In the drawing below, hydrogen shares one pair of electrons with chlorine by a single covalent bond. The electrons are not shared equally because chlorine is more electronegative; it has a stronger attraction for electrons and thus a partial negative charge. The hydrogen has a partial positive charge because it has less access to the shared electrons.

The diagram below shows that water is composed of two hydrogen atoms bonded to an oxygen atom by two covalent bonds. Each hydrogen atom shares one pair of electrons with the oxygen atom.

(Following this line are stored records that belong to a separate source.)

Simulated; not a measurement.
{"formula": "Pt2PdGe", "space_group": "Fmmm", "property": "optical response and colour of a metal", "method": {"name": "r²SCAN", "program": "dft", "known_error": "In our tests on 21 metals, its reflectance near 633 nm missed the measured one by 4 percentage points in the median, but by 19 to 28 in copper, TiN and AuAl₂, and in an earlier test by 38 in VN."}, "notes": ["The spectrum is that of independent particles, without local fields or spin–orbit coupling. The free electrons' damping isn't calculated, but taken as 0.1 eV. The transitions between bands are smeared by 0.1 eV, and their lifetimes, which would smooth peaks and dips, are left out.", "A reflectance is a flat surface's at normal incidence, and the colour is that of its mirror reflection in daylight. They and ε are means over polarisations. The film is free-standing and has that mean ε, and the sunlight is AM1.5G. The sphere is far smaller than the wavelength, and a value for a range is a mean over photon energy.", "The lowest plasmon is taken as the first energy at which ε₁ rises through zero with an ε₂ under 2, or under 5 if that zero is sharp. The strongest peak of energy loss can lie far higher. Over 8 eV ε₁ often grazes zero, so the plasmon can be many eV wide, and another zero could have counted. Its energy hasn't been tested against measurement."], "values": {"unscreened_plasma_energy_of_free_electrons_eV": 2.04, "least_unscreened_plasma_energy_over_polarisations_eV": 1.99, "polarisation_of_plasmon_and_onset": "none, as they are those of the mean ε", "lowest_plasmon_eV": 21.77, "interband_onset_eV": null, "reflectance_percent": {"450 nm": 58, "550 nm": 60, "633 nm": 62, "650 nm": 62}, "permittivity_at_633_nm": {"ε1": -0.66, "ε2": 34}, "interband_ε2": {"0.5 eV": 57, "0.75 eV": 43, "1 eV": 34, "1.25 eV": 35, "1.5 eV": 42, "2 eV": 33, "3 eV": 18, "5 eV": 7.9}, "plasmonic_quality_−ε1/ε2_at_633_nm": 0.02, "colour_CIELAB": {"L*": 82, "a*": 2, "b*": 2, "C*": 3}, "sunlight_absorbed_by_an_opaque_piece_percent": 40, "daylight_through_a_10_nm_film_percent": 16, "width_of_hyperbolic_range_eV": 0.0, "absorption_of_a_small_sphere_in_water_um2_per_um3": {"400 to 700 nm": 11, "700 to 1350 nm": 2.8}, "mean_interband_ε2_from_800_to_2500_nm": 40}, "structure": {"cell": {"a": 7.703, "b": 7.802, "c": 8.038}, "sites": [["Pt", "8f", 0.25, 0.25, 0.25], ["Pt", "8h", 0, 0.1935, 0], ["Pd", "8g", 0.311, 0, 0], ["Ge", "8i", 0, 0, 0.2463]], "relaxed_in": "r²SCAN", "starting_structure": "a calculated one from the Alexandria database"}, "ground_state": {"method": "r²SCAN", "program": "dft", "energy_above_hull_meV_per_atom": 9, "magnetic_order": "none"}, "notes_on_the_results": {"notes": ["The free electrons' plasma energy is 2.04 eV (2.1 along a, 2.0 along b and 2.0 along c). The mean ε₁ first rises through zero at 0.17 eV, but with an ε₂ of 128 that is too damped to count as a plasmon. The lowest zero that is sharp, or has little loss, is the plasmon at 21.77 eV.", "Up to 8 eV, the mean ε₂ of the transitions between bands has a local peak of 45 at 1.6 eV. It is already over 1 at 0.3 eV, the lowest energy that is looked at, so no onset is given. A clear window, in which it stays under 1 just above the plasmon, is looked for only where the plasmon lies under 5 eV.", "At 633 nm, by axis, ε is −3.2 + 34i along a, 3.3 + 29i along b and −2.0 + 39i along c. Depending on the polarisation, it reflects 63% along a, 58% along b and 65% along c, a contrast of 7 points.", "The absorption of a small sphere of it in water has no strong, clear peak between 0.5 and 5 eV, but rises to 62 μm² per μm³ by 5 eV. The sphere's plasmon needs ε₁ near −3.5 and a small ε₂.", "From 1.83 eV to 2.07 eV, ε₁ is negative for one polarisation and positive for another. But to count as hyperbolic it has to be larger in size than ε₂ in both, and no such range is 0.05 eV wide. Within that stretch it comes nearest at 1.97 eV, where ε is −3.5 + 34i along a, 3.1 + 30i along b and −2.1 + 39i along c."]}, "run_times": {"this_property": ["r²SCAN single point with independent-particle optics (8 atoms, 8×8×8 k-mesh, 137 bands, k·p interpolation between the k-points): 2.3 min on 4 vCPUs (AMD EPYC)."]}}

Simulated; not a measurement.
{"formula": "SrCuO2", "space_group": "Cmcm", "property": "dielectric response", "method": {"name": "PBEsol+U (U = 7 eV on Cu) perturbation theory, at 0 K, in its magnetic order and averaged over that order's domains", "program": "dft", "known_error": "In our tests of PBEsol on magnetic insulators, nearly all with a U, the electronic permittivity was typically 17% above the measured one (17 crystals, whose mean errors ran from 5 to 40%), and the static one typically 15% off, mostly too high, and at worst by about 43% (19, many measured at room temperature)."}, "notes": ["The indices and the reflectance, at normal incidence, hold well below the gap and above the vibrations, and the polarisability is by Clausius and Mossotti's relation. A single permittivity is a mean over directions, and the single index and the reflectance follow from the mean electronic permittivity. The principal indices are listed lowest first, and the birefringence is their spread.", "Tensors have x along a and y in the plane of a and b, and a Born tensor is that of the atom at its site's listed position, with a row for each direction of the field. An element's sites are numbered in the structure's order.", "The listed frequencies are harmonic, at Γ and transverse, with each degenerate set given once. Stability away from Γ wasn't calculated.", "The remaining notes are on the crystal's structure and ground state.", "r²SCAN can choose the wrong magnetic order, or give one to a crystal that really has none."], "caution": "Some of these results are doubtful; see the notes after them.", "values": {"static_permittivity": 13.7, "electronic_permittivity": 6.48, "ionic_permittivity": 7.17, "refractive_index": 2.55, "principal_refractive_indices": [1.904, 2.3, 3.246], "birefringence": 1.342, "reflectance_below_the_gap": 0.19, "electronic_polarisability_Å3_per_formula_unit": 8.69, "static_permittivity_tensor": [[11.9, 0, 0], [0, 10.3, 0], [0, 0, 18.7]], "electronic_permittivity_tensor": [[3.62, 0, 0], [0, 5.29, 0], [0, 0, 10.5]], "born_charges_e": [{"site": "Sr", "mean": 2.56, "tensor": [[2.58, 0, 0], [0, 2.82, 0], [0, 0, 2.28]]}, {"site": "Cu", "mean": 1.55, "tensor": [[0.32, 0, 0], [0, 1.74, 0], [0, 0, 2.59]]}, {"site": "O1", "mean": -2.22, "tensor": [[-1.82, 0, 0], [0, -2.88, 0], [0, 0, -1.95]]}, {"site": "O2", "mean": -1.89, "tensor": [[-1.08, 0, 0], [0, -1.67, 0], [0, 0, -2.92]]}], "infrared_active_frequencies_cm-1": [135, 143, 156, 193, 277, 277, 491, 517, 542], "permittivity_that_each_adds": [1.08, 0.73, 1.27, 0.82, 1.0, 0.76, 0.77, 0.66, 0.09], "other_optical_frequencies_cm-1": [78, 114, 137, 184, 199, 205, 227, 243, 293, 508, 548, 565], "highest_polar_longitudinal_frequency_cm-1": 615}, "measured": ["The measured highest infrared-active phonon that isn't an LO mode is 580 cm⁻¹, at room temperature, by infrared reflectivity, on a single crystal (Popović et al., arXiv:cond-mat/0010221, 2000).", "A measured frequency includes anharmonicity, which a harmonic one leaves out, and a mode that the measurement doesn't see can lie higher.", "Measured: highest zone-centre phonon 580 cm⁻¹ (single crystal, polarized far-infrared reflectivity fit)."], "structure": {"cell": {"a": 3.591, "b": 16.222, "c": 3.913}, "sites": [["Sr", "4c", 0, 0.168, 0.25], ["Cu", "4c", 0, 0.4384, 0.25], ["O", "4c", 0, 0.321, 0.25], ["O", "4c", 0, 0.5553, 0.25]], "relaxed_in": "r²SCAN", "starting_structure": "a calculated one from the Materials Project"}, "ground_state": {"method": "r²SCAN", "program": "dft", "energy_above_hull_meV_per_atom": 0, "magnetic_order": "antiferromagnetic"}, "notes_on_the_results": {"notes": ["Perturbation theory here doesn't take r²SCAN with spin, so the crystal was relaxed again in PBEsol+U, with a U of 7 eV on Cu. These results are for that crystal, and the structure that is given is the one from which it began. The new cell is 1.2% smaller, and its gap on the k-mesh is 1.42 eV.", "Of the 7.17 that the ions add to the mean permittivity, 1.27 comes from the vibration at 156 cm⁻¹ (kinetic energy 98% O), 1.08 from that at 135 cm⁻¹ (51% Sr, 38% Cu and 11% O) and 1.00 from that at 277 cm⁻¹ (91% O). The polar vibrations' mean frequency, weighted by what each adds and taken over inverse squares, is 191 cm⁻¹.", "The lowest optical vibration's kinetic energy is 49% Sr, 33% Cu and 18% O, and the highest one's 89% O and 11% Cu.", "With so narrow a gap the electronic permittivity can be far off.", "Whether it has a gap depends on its magnetic state, since it is a metal in at least one other that was tried.", "The structure's symmetry forbids piezoelectricity.", "A separate calculation in HSE06, on the structure that is given, gave a mean electronic permittivity of 4.15. HSE06 was usually the nearer to measurement in our tests on magnets, so this record's electronic permittivity and indices may be too high by more than its known error says. But with so narrow a gap HSE06's can be far off too.", "The remaining notes are on the crystal's structure and ground state.", "Without a U, the gap in r²SCAN of a compound with moments on an open d shell can be several times too narrow."]}, "run_times": {"this_property": ["PBEsol+U single point, 4 runs (16 atoms, spin-polarised): from 7 s (24 k-points, light settings) to 39 s (60 k-points) on 4 vCPUs (AMD EPYC), summing to 81 s.", "PBEsol+U single point (16 atoms, 196 k-points, spin-polarised): 32 s on 16 vCPUs (AMD EPYC).", "PBEsol+U search for the lowest filling of the orbitals, 2 runs (16 atoms, 12 k-points, spin-polarised, light settings): 8 to 9 s each on 4 vCPUs (AMD EPYC).", "PBEsol+U relaxation (16 atoms, 60 k-points, spin-polarised, 8 steps): 66 s on 16 vCPUs (AMD EPYC).", "PBEsol+U single point with band energies, 3 runs (16 atoms, 196 k-points, spin-polarised): from 25 s (bands at 86 k-points) to 38 s (bands at 191 k-points) on 16 vCPUs (AMD EPYC), summing to 92 s.", "PBEsol+U DFPT Γ-point phonons, permittivity and Born charges with their ground state (16 atoms, 120 k-points, 480-point k-mesh for the field's response in a reduced basis, spin-polarised): 10 min on 32 vCPUs (AMD EPYC).", "Together these used 6.4 vCPU-hours."]}}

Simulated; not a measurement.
{"fragment": "C2H5", "formula": "C2H5", "face": "Rh(211)", "about": "Part of a network of reactions for the thermal atomic layer deposition of Rh on itself. The slab was cut from the crystal at rev-vdW-DF2's lattice (a = 3.811 Å), and is 8.4 Å thick, with its lowest 50% of atoms held. It has (111) terraces three atoms wide, between (100) steps. In rev-vdW-DF2's tests of this slab with Cl, CO and an adatom, a finer k-mesh than the energies' moved an energy of adsorption by up to 0.02 eV (1.3%), a wider cell (where the site was the same) by 0.006 eV (0.4%), and more held layers by 0.03 eV (1.7%), where the percentages are of those energies' mean size. The clean slab has no moment in rev-vdW-DF2, but r²SCAN+rVV10 has a magnetic state that is 2 meV an atom lower, which isn't used.", "method": "Plane-wave PAW DFT. rev-vdW-DF2 made the structures and vibrations, from starts that learned potentials proposed, and r²SCAN+rVV10, optB88-vdW and RPBE are single points on those structures. optB88-vdW is close kin to rev-vdW-DF2, so their agreement shows little, and RPBE has no dispersion, so it binds large fragments too weakly. A star marks what is adsorbed. Each fragment is alone in its cell on a clean face, where a film that grows is crowded and rough. Energies are electronic, with no zero-point energy unless they say so. The slab is Rh72, with its lowest 36 atoms held, in a cell of 1.07 nm² by 25 Å, with a dipole correction. Its k-mesh is 2×2 shifted for structures and 3×3 for energies, which are extrapolated from a Gaussian smearing of 0.2 eV. Each energy had a search for lower electronic states. rev-vdW-DF2's also tested for a magnet, and the other methods have spin only where it found one. Free molecules and solids were relaxed in rev-vdW-DF2 too, in cells and meshes of their own, and each method has one cutoff for them and the slab. Atoms count as bonded within 1.22 times the sum of their covalent radii plus 0.1 Å, and hollows of different stacking aren't told apart.", "search": "The learned potential PET-MAD relaxed 40 starts, which were made by docking it at random sites. It then tried 16 changes to the lowest. Another learned potential relaxed 96 more starts. DFT relaxed 5 of the proposed structures.", "known_errors": ["Against 9 binding energies of H, O and small molecules on Ru, Rh and Ir, derived from measurements, the mean absolute error was 0.33 eV (29% of the mean size) in rev-vdW-DF2, 0.49 (43%) in r²SCAN+rVV10, 0.33 (29%) in optB88-vdW and 0.29 (25%) in RPBE. In rev-vdW-DF2, all of them were too strong. RPBE's error is mostly that of NH₃ and two alkanes, which it binds too weakly or not at all. In rev-vdW-DF2, 7 differences between them of over 0.2 eV (0.61 on average) were 25% off, and 100% had the right sign. So rev-vdW-DF2 missed our pass mark (0.2 eV and 25%, with differences under 50% off and 85% right in sign). Trends between faces are barely tested. No measured case had a halogen, a precursor or a large ligand, or was on Mo or a compound.", "A random 75 early fragments were searched again, about three times as hard and from another seed. In rev-vdW-DF2 that found a state over 0.1 eV lower (3% of a mean formation energy) in 6 of them, by at most 0.8 eV. The larger ones among them had had about 50 to 65 starts on PET-MAD, where later ones have 112."], "formation_energy_eV": {"reaction": "2 CH4(g) → C2H5* + 1.5 H2(g)", "rev-vdW-DF2": 0.59, "r²SCAN+rVV10": 0.56, "optB88-vdW": 0.6, "RPBE": 1.36, "range": "0.80 eV, 103% of their mean size (0.04 eV without RPBE)", "signs": "agree"}, "in_rev-vdW-DF2": {"bonded": "C to 2 Rh; H to 1 Rh", "bonds_to_the_slab_Å": {"C1–Rh(s)": [2.1, 2.31], "H3–Rh(s)": [1.9]}, "own_bonds_Å": {"C1–H2": 1.11, "C1–H3": 1.16, "C1–C4": 1.52, "C4–H5": 1.1, "C4–H6": 1.1, "C4–H7": 1.1}, "bader_charge_e": -0.13, "bader_charges_e": {"C1": -0.2, "H2": 0.04, "H3": -0.02, "C4": 0.03, "H5": 0.01, "H6": 0.0, "H7": 0.01}, "work_function_eV": {"clean": 5.15, "with_it": 4.79}, "d_band_centre_of_the_bonded_atoms_when_clean_eV": -1.6, "largest_move_of_a_slab_atom_Å": 0.07, "wavenumbers_cm-1": "67 75 165 200 232 402 522 841 939 983 1132 1185 1349 1369 1419 1425 2307 2900 2909 2975 3002", "poses_and_their_eV_above_it_on_the_structures_mesh": [["C to 2 Rh; H to 1 Rh", 0.0], ["C to 2 Rh; H to 1 Rh", 0.04], ["C to 1 Rh; H to 1 Rh", 0.07], ["C to 2 Rh; H to 1 Rh (×2); C to 1 Rh", 0.09]], "structure_Å": "C1 0.00 0.00 1.77; H2 -0.14 -0.93 2.36; H3 -1.05 0.48 1.89; C4 1.04 0.94 2.36; H5 2.03 0.46 2.40; H6 0.77 1.22 3.40; H7 1.13 1.86 1.77; Rh(s) -1.36 0.71 0.03; Rh(s) 0.68 -0.99 0.05"}, "run_times": ["a search for a fragment's poses with the learned potential PET-MAD (79 atoms): 133 s on 16 vCPUs (AMD EPYC).", "relaxations with a learned potential, and not DFT (79 atoms): 19 s on one shared H100.", "rev-vdW-DF2 relaxation of a slab, 6 runs (72 to 79 atoms): 34 to 625 s each on 16 vCPUs (AMD EPYC, Intel Xeon).", "rev-vdW-DF2 single point on a slab, with a search for lower electronic states, 3 runs (72 to 79 atoms): 25 to 519 s each on 16 vCPUs (AMD EPYC, Intel Xeon).", "r²SCAN+rVV10 single point on a slab, with a search for lower electronic states, 2 runs (72 to 79 atoms): 122 to 431 s each on 16 vCPUs (AMD EPYC, Intel Xeon).", "optB88-vdW single point on a slab, with a search for lower electronic states, 2 runs (72 to 79 atoms): 38 to 160 s each on 16 vCPUs (AMD EPYC, Intel Xeon).", "RPBE single point on a slab, with a search for lower electronic states, 2 runs (72 to 79 atoms): 29 to 41 s each on 16 vCPUs (AMD EPYC).", "rev-vdW-DF2 force constants of an adsorbate by finite differences in the DFT code, 2 runs (79 atoms): 557 to 688 s each on 16 vCPUs (Intel Xeon)."]}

Oxygen is much more electronegative than hydrogen and the shared electrons spend more time closer to the oxygen part of the molecule than to the hydrogen part. Unequal sharing of electrons results in the oxygen having a partial negative charge and the hydrogen atoms having a partial positive charge.

Hydrogen Bonds

A hydrogen bond is an attraction between a molecule containing hydrogen and another molecule or particle. The attraction occurs because the molecule containing hydrogen is polar and the other particle is also charged or polar. Molecules containing hydrogen are often polar because of unequal sharing of electrons.

When hydrogen is covalently bonded to a more electronegative atom such as oxygen or nitrogen, a partial positive charge develops on the hydrogen due to unequal sharing of electrons. The partial positive charge on the hydrogen atom will be attracted to other particles with a negative charge. The attraction between the hydrogen and another particle is called a hydrogen bond. It is not a true bond because electrons are not shared. It is simply an attraction. For example, water molecules are polar and therefore attracted to each other by hydroen bonds.

Hydrogen bonds are weak.

The drawing below shows hydrogen bonds between water molecules. The hydrogen bond forms between the hydrogen of one molecule (partial positive charge) and the oxygen of another molecule (partial negative charge).


Draw two atoms that are bonded by a single covalent bond. Draw 2 atoms bonded by a double covalent bond and 2 bonded by a triple covalent bond. Finally, draw two atoms that are bonded by a polar covalent bond. Use any hypothetical atoms. After your diagrams are complete, identify the atom. Use the periodic table if necessary.

Orbital Hybridization

When an atom forms covalent bonds, the s orbital and the p orbitals of the valence shell may become rearranged to form four new hybrid orbitals. The red structures in the model below represent the hybridized orbitals.

The arrangement of the new orbitals of the outer shell determine the shape of the molecule. Each hybrid orbital in a the carbon atom shown below shares one pair of electrons with a hydrogen atom to form methane (CH4). The molecule shaped like a tetrahedron with the carbon atom in the center and a hydrogen atom at each apex. The white structures in the model of methane below represent hydrogen atoms and the black structure is a carbon atom.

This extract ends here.